In 1994 Corben and Spellman formed Spellman-Corben Productions and soon after they produced a student film, called “Waiting,” a 34 minute short about a girl waiting for the results of an AIDS test.

By 2000 Corben, was attending the University of Miami.

That same year, he took a leave from UM, and together with Spellman they produced their first Rakontur documentary, “Raw Deal: A question of consent.” The film centered around the story of an exotic dancer who filed rape charges after being hired to perform at a Gainesville fraternity house in 1999, Two days later she was arrested for filing a false police report.

First screened at the prestigious Sundance Film Festival in 2001, one critic called it the “most important film to see at Sundance.”

Corben now says that “Raw Deal” was the film that “started it all”

Corben and Spellman followed with “Cocaine Cowboys” in 2006 and Cocaine Cowboys II” in 2008. Both films documented the effects of a violent and bloody cocaine trade on 80’s Miami.

In 2009, the filmmakers released the highly acclaimed “The U.”

The film recounted how University of Miami coach Howard Schnellenberger rebuilt the school’s waning football program in the 1980’s by recruiting players from some of Miami’s toughest inner city neighborhoods. By the end of the decade, UM’s smash-mouth, trash-talking style of football had won it few friends outside of Miami.
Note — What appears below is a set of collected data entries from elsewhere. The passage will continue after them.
DFT results

alpha-Ta2C (P-3m1) by SCAN → mean density of states in a window of roughly ±0.2 eV centred on EF 0.221 states/eV per atom, Fermi-surface average of vF 4.989 10⁵ m/s
As3 Ga8 Sb5 (No. 160) by DFT-PBEsol → V/N 26.4 Å³ per atom
Ni4 Rh1 (No. 139) by DFT-r2SCAN (remark: without LO-TO splitting) → highest Γ-point phonon frequency 284 1/cm
C4H5N3O5 (No. 2), -1.5% biaxial strain parallel to (001) by HSE06+D3 → calculated bandgap energy 3.74 eV
F6 In1 Mn1 V1 (No. 149), under uniaxial strain of -3.6% in the [11-20] direction by PBEsol+DMFT → largest long-lived d-shell local moment in the paramagnetic state 4.911 Bohr magnetons, largest equal-time local magnetic moment of any d shell 4.920 Bohr magnetons
Kr (P63/mmc) by DFT (LDA) → lowest photon energy hν with α ≥ 10 μm⁻¹ 7.587 eV, reflectance at 589 nm 5.262 %, optical constant n at 589 nm 1.595, extinction coefficient k at 589 nm 0.000, optical constant n at 193 nm 1.810, extinction coefficient k at 193 nm 0.000; vs experiment: Kr (solid, Fm-3m): refractive index = 1.346 (at 546.1 nm, solid at the triple point)
Hf2 Li1 O6 Sc1 (No. 146) by GW (G₀W₀@PBEsol) → calculated bandgap energy 6.85 eV
PuRh3 (Pm-3m), +3% biaxial strain in the (110) plane, other dimensions held by DFT-HSE06 (remark: doubtful: the cells may be in different spin or electronic states, so their differences needn't come from the stated change) → mean density of states in a window of roughly ±0.2 eV centred on EF 1.008 states/eV per atom, Fermi-surface average of vF 3.378 10⁵ m/s
Ba2 O6 Sn1 Ta1 (No. 123) by DFT-HSE06 → V/N 14.5 Å³ per atom
Cu2 Dy1 Si2 (No. 139) by DFT-PBEsol (remark: doubtful) → mean density of states in a window of roughly ±0.2 eV centred on EF 1.611 states/eV per atom
La3 Ni1 Rh2 Sn3 (No. 189) by DFT (LDA) → mean density of states in a window of roughly ±0.2 eV centred on EF 0.568 states/eV per atom
Mo3 Se8 W1 (No. 187), -1% biaxial strain parallel to (0001) by M06-SX → calculated bandgap energy 1.63 eV
Ba4 N2 S1 (No. 227) by DFT-r2SCAN → density 4.620 g/cm^3, average nearest-neighbor distance ⟨dNN⟩ 2.835 Å, length of lattice vector a 12.05 Å, average N-site bond length (6 nearest neighbors) 2.807 Å
Hf1 Te6 Ti2 (No. 163) by BEEF-vdW → V/N 29.6 Å³ per atom
C48H20Cl4 (P-1) by HSE06+D3(BJ) → calculated smallest valence-to-conduction band gap at the same k-point 2.769 eV, directionally averaged hole effective mass (harmonic mean) 5.094 m_0
Al1 Cd2 In3 O8 (No. 166) by DFT-HSE06 → formation enthalpy -1.73 eV per atom
As1 Br1 Te1 (No. 156) by DFT (LDA) → calculated bandgap energy 0.89 eV
Mo5 Nb2 (No. 166) by DFT-PBEsol → reflectance at 589 nm 61.31 %, optical constant n at 589 nm 3.910, extinction coefficient k at 589 nm 4.039, optical constant n at 193 nm 0.864, extinction coefficient k at 193 nm 3.139
TaVSn2Se8 (P-1) by rVV10 → V/N 25.0 Å³ per atom
C14H20MnN2O10 (P-1) by vdW-DF2 → magnetic moment per atom 0.11 μ_B/atom
Pt7 Rh2 (No. 69), at the lattice parameters of Co2Pt7 by PBEsol+DMFT → largest long-lived d-shell local moment in the paramagnetic state 0.257 Bohr magnetons, largest equal-time local magnetic moment of any d shell 1.296 Bohr magnetons, quasiparticle mass renormalization 1.096
C2 Ta1 Zr1 (No. 12) by DFT (LDA) → mean density of states in a window of roughly ±0.4 eV centred on EF 0.277 states/eV per atom
C16H30Si2 (No. 2), under 1.5 GPa by DFT-PBEsol (remark: doubtful) → CBM effective mass 4.10 m_0
Ag1 Cl6 Fr1 K1 Sc1 (No. 216) by DFT-HSE06 → formation enthalpy -1.90 eV per atom
Ca2 La1 Nb1 O6 (No. 12) by DFT-r2SCAN → V/N 14.3 Å³ per atom
Ni1 O7 S2 (No. 2) by DFT-HSE06 → magnetic moment per atom 0.20 μ_B/atom
Hf3NiC (Cmcm) by BEEF-vdW → V/N 16.2 Å³ per atom
Al1 Co1 F6 (No. 148) by DFT-r2SCAN (remark: doubtful: the average over energy may be far from the value at the Fermi level itself, and can even change the other way) → mean density of states in a window of roughly ±0.2 eV centred on EF 0.643 states/eV per atom
Fe1 Mn1 (No. 67) by WC → mean density of states in a window of roughly ±0.2 eV centred on EF 1.430 states/eV per atom, Fermi-surface average of vF 2.446 10⁵ m/s, spin polarization around the Fermi energy 43.49 %, maximum site-projected spin moment 2.132 Bohr magnetons
Cd2 P1 Sb3 Sn2 (No. 5), +1.2% biaxial strain parallel to (001) by DFT-HSE06 → calculated smallest valence-to-conduction band gap at the same k-point 0.241 eV
O2 Se2 Sr2 Zr1 (No. 139), at the lattice parameters of Sr2ZrO2S2 by DFT-HSE06 → average nearest-neighbor distance ⟨dNN⟩ 2.478 Å, Se-site bond distance averaged over the first neighbor shell 2.662 Å
La2 O2 Sn1 (No. 139) by AM05 → mean density of states in a window of roughly ±0.2 eV centred on EF 0.436 states/eV per atom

And the program was also making UM leadership very uncomfortable.

When Corben and Spellman approached UM about doing the film, the school was so anxious to bury the past, the filmmakers were told by UM’s sports information director Mark Pray that they “should rethink even doing this project.”

The pair persisted and the film was made and was shown on ESPN following the Heisman Trophy awards ceremony in Dec. 2009.

Last March, Rakontur’s latest film, “Square Grouper,” had its world premiere at the South by Southwest Film Festival in Austin, Texas.

Using archival news clips and impeccably photographed interviews with original participants, the film tells the story of the marijuana trade and culture in 1970’s and 1980’s South Florida.

(Square grouper was the name given to bales of marijuana thrown overboard or out of airplanes and found floating in South Florida waters three decades ago.)

Broken up into three parts, “Square Grouper” recounts the unlikely saga of the Ethiopian Zion Coptic Church, a religious cult that lived in a pricey Miami Beach mansion and insisted that marijuana was their sacrament.

Also included is the tale of South Florida’s prolific Black Tuna marijuana smuggling gang.

The final part of the film ends with the story of a group of fishermen in Everglades City in Southwest Florida who were forced to turn to pot smuggling when the federal government told them they could no longer fish in Everglades National Park.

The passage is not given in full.